The day that many DC Comics fans have been waiting for has finally arrived, as Zack Snyder's Justice League has now made its debut on HBO Max. The four-hour epic has provided fans with an incredible and expansive look at the DC Comics universe, one that varies wildly from the Joss Whedon-spearheaded theatrical version that debuted in 2017. Even though some of the main beats of the Snyder Cut might bear some resemblances to the theatrical cut, there is undeniably a lot that is different — right down to the film's conclusion. The Snyder Cut of Justice League provides fans with a very different third act, one that takes a very unique approach to expanding out the DC universe. Spoilers for Zack Snyder's Justice League below! Only look if you want to know!

The third act of the film sees its core heroes -- Batman (Ben Affleck), Wonder Woman (Gal Gadot), Aquaman (Jason Momoa), The Flash (Ezra Miller), and Cyborg (Ray Fisher) — descending on the desolate Russian nuclear plant that Steppenwolf (Ciran Hinds) has taken over, as his base of operations for tracking down the Motherboxes and taking over Earth. After finding the third Motherbox and beginning to form "The Unity" (which will remake the world in the image of Darkseid (Ray Porter)), the League unleashes a no-holds-barred fight to stop him, and are soon joined by a Black suit-wearing Superman (Henry Cavill). As Cyborg tries to break apart the unity between the Motherboxes, he is hit with a vision of a possible future where Darkseid succeeds — one where Darkseid brutally kills Wonder Woman and Aquaman, and manipulates Superman (who is heartbroken by the death of Lois Lane (Amy Adams)) into controlling the world — before everything explodes in a white beam of light. The Flash manages to stop this from happening, running fast enough to be able to reverse time and give the League the upper hand.

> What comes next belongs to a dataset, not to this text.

[1.76, 8.24, 26.16], [-0.68, 3.38, 36.21], [1.14, 3.52, 33.79], [-0.65, 3.37, 31.18], [1.1, 3.53, 28.72], [-0.68, 3.8, 26.24], [-1.56, 9.59, 36.21], [0.27, 9.73, 33.79], [-1.53, 9.57, 31.18], [0.41, 9.68, 28.67], [-1.38, 9.78, 26.5], [-3.75, 4.62, 36.21], [-1.93, 4.76, 33.79], [-3.72, 4.61, 31.18], [-2.06, 4.86, 28.62], [-3.76, 4.75, 25.87]], "relaxed_positions_A": [[-2.98, 8.28, 7.14], [3.22, 6.82, 6.99], [-4.22, 11.71, 7.04], [-5.18, 10.15, 7.25], [-5.44, 12.57, 8.08], [-5.26, 7.38, 8.38], [-0.54, 4.41, 8.41], [-6.49, 11.0, 8.37], [-7.67, 9.55, 8.71], [-4.09, 9.22, 8.39], [0.63, 5.96, 8.54], [-9.04, 7.64, 8.49], [1.82, 4.97, 9.81], [-5.54, 10.11, 9.92], [-7.58, 6.81, 9.83], [-0.65, 1.89, 9.9], [-4.03, 6.78, 9.84], [-1.81, 5.27, 9.86], [0.57, 3.33, 9.83], [-6.65, 8.46, 9.86], [0.53, 0.8, 11.22], [0.53, 6.03, 11.32], [-4.18, 9.33, 11.27], [-7.74, 9.51, 11.32], [-6.58, 11.16, 11.31], [-0.5, 4.29, 11.47], [-5.5, 7.73, 11.49], [4.14, 5.86, 11.51], [1.68, 5.17, 12.72], [-5.34, 10.13, 12.72], [-4.26, 11.99, 12.73], [3.07, 6.81, 12.73], [0.66, 3.39, 12.88], [-6.67, 8.58, 12.88], [-0.51, 6.72, 12.9], [-3.15, 8.58, 12.9], [1.73, 2.45, 14.1], [-0.66, 4.34, 14.15], [-5.34, 7.66, 14.15], [-9.0, 7.75, 14.31], [4.31, 6.1, 14.33], [0.66, 5.92, 14.34], [-4.29, 9.42, 14.34], [2.96, 4.19, 14.41], [-3.07, 8.37, 15.76], [-0.73, 6.72, 15.76], [-5.2, 10.24, 15.76], [1.73, 5.34, 15.76], [0.76, 3.41, 15.76], [-6.69, 8.68, 15.76], [2.98, 6.74, 15.76], [-4.29, 11.88, 15.76], [2.96, 4.19, 17.11], [-4.29, 9.42, 17.19], [0.66, 5.92, 17.19], [-5.34, 12.93, 17.19], [-9.0, 7.75, 17.22], [-5.34, 7.66, 17.38], [-0.66, 4.34, 17.38], [1.73, 2.45, 17.43], [-3.15, 8.58, 18.63], [-0.51, 6.72, 18.63], [-6.67, 8.58, 18.64], [0.66, 3.39, 18.64], [3.07, 6.81, 18.79], [-4.26, 11.99, 18.79], [-5.34, 10.13, 18.81], [1.68, 5.17, 18.81], [-5.52, 12.68, 20.02], [-5.51, 7.73, 20.05], [-0.49, 4.3, 20.03], [-6.59, 11.15, 20.2], [-7.72, 9.53, 20.22], [-4.17, 9.35, 20.19], [0.54, 6.02, 20.33], [-9.09, 7.6, 20.25], [1.81, 4.95, 21.67], [-5.56, 10.18, 21.61], [-0.39, 6.82, 21.76], [-0.66, 1.92, 21.5], [-4.07, 6.84, 21.7], [-1.84, 5.32, 21.72], [0.54, 3.37, 21.6], [-6.71, 8.48, 21.73], [0.52, 0.91, 22.95], [0.51, 6.08, 23.3], [-4.21, 9.32, 23.0], [1.72, 2.68, 23.02], [2.92, 4.34, 23.15], [-0.64, 4.3, 23.07], [-5.37, 7.53, 23.07], [4.16, 5.95, 23.45], [-5.71, 9.84, 23.96], [-3.92, 12.35, 24.71], [2.93, 7.19, 24.67], [-2.77, 8.94, 24.16], [-0.57, 1.46, 7.14], [-4.02, 6.82, 6.99], [-1.81, 4.89, 7.04], [-2.77, 3.32, 7.25], [-3.03, 5.74, 8.08], [1.98, 7.38, 8.38], [-2.96, 11.23, 8.41], [-4.08, 4.17, 8.37], [-0.44, 9.55, 8.71], [-1.67, 2.39, 8.39], [-6.61, 5.96, 8.54], [-1.8, 7.64, 8.49], [-5.42, 4.97, 9.81], [-3.12, 3.28, 9.92], [-0.34, 6.81, 9.83], [-3.06, 8.71, 9.9], [3.21, 6.78, 9.84], [-4.23, 12.1, 9.86], [-1.84, 10.15, 9.83], [0.58, 8.46, 9.86], [-1.88, 7.62, 11.22], [-6.71, 6.03, 11.32], [-1.76, 2.51, 11.27], [-0.5, 9.51, 11.32], [-4.16, 4.33, 11.31], [-2.91, 11.11, 11.47], [1.73, 7.73, 11.49], [-3.1, 5.86, 11.51], [-5.56, 5.17, 12.72], [-2.92, 3.31, 12.72], [-1.85, 5.16, 12.73], [-4.17, 6.81, 12.73], [-1.76, 10.22, 12.88], [0.57, 8.58, 12.88], [-7.75, 6.72, 12.9], [-0.73, 1.76, 12.9], [-0.68, 9.28, 14.1], [-3.07, 11.17, 14.15], [1.9, 7.66, 14.15], [-1.76, 7.75, 14.31], [-2.92, 6.1, 14.33], [-6.58, 5.92, 14.34], [-1.88, 2.59, 14.34], [-4.28, 4.19, 14.41], [-0.66, 1.55, 15.76], [-7.97, 6.72, 15.76], [-2.78, 3.41, 15.76], [-5.51, 5.34, 15.76], [-1.65, 10.24, 15.76], [0.55, 8.68, 15.76], [-4.26, 6.74, 15.76], [-1.88, 5.06, 15.76], [-4.28, 4.19, 17.11], [-1.88, 2.59, 17.19], [-6.58, 5.92, 17.19], [-2.92, 6.1, 17.19], [-1.76, 7.75, 17.22], [1.9, 7.66, 17.38], [-3.07, 11.17, 17.38], [-0.68, 9.28, 17.43], [-0.73, 1.76, 18.63], [-7.75, 6.72, 18.63], [0.57, 8.58, 18.64], [-1.76, 10.22, 18.64], [-4.17, 6.81, 18.79], [-1.85, 5.16, 18.79], [-2.92, 3.31, 18.81], [-5.56, 5.17, 18.81], [-3.1, 5.86, 20.02], [1.72, 7.74, 20.05], [-2.9, 11.11, 20.05], [-4.17, 4.34, 20.21], [-0.5, 9.52, 20.26], [-1.78, 2.51, 20.13], [-6.73, 6.05, 20.26], [-1.85, 7.61, 20.33], [-5.42, 4.95, 21.84], [-3.15, 3.34, 21.63], [-7.66, 6.84, 21.69], [-3.08, 8.73, 21.57], [3.17, 6.84, 21.67], [-4.28, 12.09, 21.69], [-1.87, 10.17, 21.7], [0.55, 8.47, 21.71], [-1.83, 7.72, 23.08], [-6.73, 5.99, 23.09], [-1.75, 2.53, 22.89], [-0.4, 9.6, 23.12], [-4.07, 4.25, 23.11], [-3.09, 11.18, 23.03], [1.89, 7.69, 23.05], [-3.08, 5.94, 23.46], [-2.84, 3.29, 24.05], [-1.8, 4.79, 24.68], [-4.69, 6.32, 24.68], [-0.64, 1.84, 24.18], [-4.16, 7.72, 36.23], [-2.34, 7.86, 33.81], [-4.13, 7.7, 31.2], [-2.31, 7.78, 28.57], [-4.18, 7.74, 26.24], [-4.6, 10.82, 36.23], [-2.78, 10.96, 33.81], [-4.57, 10.8, 31.2], [-2.83, 10.94, 28.73], [-4.45, 10.8, 26.25], [-6.79, 5.85, 36.23], [-4.97, 5.99, 33.81], [-6.76, 5.84, 31.2], [-5.07, 5.91, 28.58], [-6.7, 5.91, 25.33], [1.98, 5.23, 36.23], [3.81, 5.37, 33.81], [2.01, 5.22, 31.2], [3.58, 5.35, 28.4], [2.05, 5.11, 25.08], [-0.21, 0.27, 36.23], [-8.04, 7.23, 33.81], [-0.18, 0.26, 31.2], [-8.07, 7.1, 28.61], [-0.09, 0.12, 26.07], [-7.23, 8.96, 36.23], [-5.41, 9.1, 33.81], [-7.2, 8.94, 31.2], [-5.4, 9.09, 28.77], [-7.22, 9.02, 26.39], [-1.09, 6.47, 36.23], [0.73, 6.61, 33.81], [-1.06, 6.46, 31.2], [0.56, 6.45, 28.32], [-0.95, 6.85, 25.18], [1.54, 8.34, 36.23], [-1.46, 1.65, 33.81], [1.57, 8.32, 31.2], [-1.38, 1.59, 28.66], [1.8, 8.23, 26.21], [-0.65, 3.37, 36.23], [1.17, 3.51, 33.81], [-0.62, 3.36, 31.2], [1.12, 3.48, 28.76], [-0.6, 3.83, 26.27], [-1.53, 9.58, 36.23], [0.3, 9.72, 33.81], [-1.5, 9.56, 31.2], [0.42, 9.67, 28.69], [-1.32, 9.78, 26.4], [-3.72, 4.61, 36.23], [-1.9, 4.75, 33.81], [-3.69, 4.6, 31.2], [-1.98, 4.76, 28.72], [-3.65, 4.83, 26.07]], "largest_force_eV_per_A": 0.079}, "notes_on_the_results": {"warnings": ["Li₃NbO₄'s bare levels, and so the dipole, are those of its partly filled plane, and may be far from a real surface's. So may the line-up, where the crystals hardly bond."]}, "run_times": ["structure search with the learned potential PET-MAD and D3 (247 atoms): 704 s on 16 vCPUs (AMD EPYC).", "r²SCAN+rVV10 potentials and edges of a bulk crystal in our DFT code (32 atoms): 9 s on 16 vCPUs (AMD EPYC).", "HSE06 band edges of a bulk crystal in our DFT code (32 atoms): 17 s on 60 vCPUs (AMD EPYC).", "r²SCAN+rVV10 relaxation of a slab in our DFT code, 5 runs (55 to 247 atoms): 45 to 985 s each on 16 vCPUs (AMD EPYC).", "r²SCAN+rVV10 single point of a slab in our DFT code, 2 runs (247 atoms): 357 to 372 s each on 60 vCPUs (Intel Xeon).", "r²SCAN+rVV10 single point of a slab in our DFT code, 3 runs (55 to 192 atoms): 95 to 280 s each on 16 vCPUs (AMD EPYC, Intel Xeon)."]}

The team then uses that upper hand to their advantage, dealing their final blows to Steppenwolf as Darkseid, Desaad, and Granny Goodness watch on through a Boom Tube. Wonder Woman ultimately decapitates Steppenwolf entirely, sending his body through the Boom Tube and back to Apokolips, where his head is squashed under the boot of Darkseid. Darkseid and the League then wordlessly stare each other down, before the battle fully finishes.

Then, the members of the League each go back to their separate lives — Aquaman decides to go reconnect with his father, The Flash gets a job at a crime lab to help prove his dad's innocence, Cyborg continues to refine his powers of flight, Wonder Woman revisits the shrine to the Amazons, and Batman and Superman resume their respective civilian and superhero lives. All the while, Bruce, Diana, and Alfred Pennyworth (Jeremy Irons) make plans to give the League a base of operations, utilizing the grounds of the old Wayne Manor. Meanwhile, Lex Luthor (Jesse Eisenberg) escapes from prison and holds a meeting with Deathstroke (Joe Manganiello), and offers Batman's identity as leverage.

Off of that optimistic note, the film then pivots into something else entirely — a vision of that potential "Knightmare" timeline. In it, Batman, The Flash, Cyborg, Deathstroke, Mera (Amber Heard), and The Joker (Jared Leto) serve as a ragtag band of rebels in an apocalyptic world, and attempt to find a way to make it to safety without calling the attention of Superman or Darkseid. Batman and Mera — and later, Batman and Joker — have various debates about the plan ahead and the team's very idea of survival, before Superman flies down and prepares to attack.

Then, we learn that this is all a dream that Bruce was really having, as he frantically wakes up in his bed. Bruce then goes outside to be visited by another costumed hero — Martian Manhunter (Harry Lennix) — who introduces himself, applauds the team for their fight against Steppenwolf, and argues that the threat against Darkseid isn't over quite yet, before flying away.

While elements of the ending were reflected in the theatrical cut — The Flash's new job, the scene in Wayne Manor, and Superman doing the iconic reveal of his costume on the city street — the ending is starkly different from the one that fans might have recognized. It's just one of the many surprises that Zack Snyder's Justice League brings to fans, and to the DC universe as a whole.

Zack Snyder's Justice League is now available to stream exclusively on HBO Max.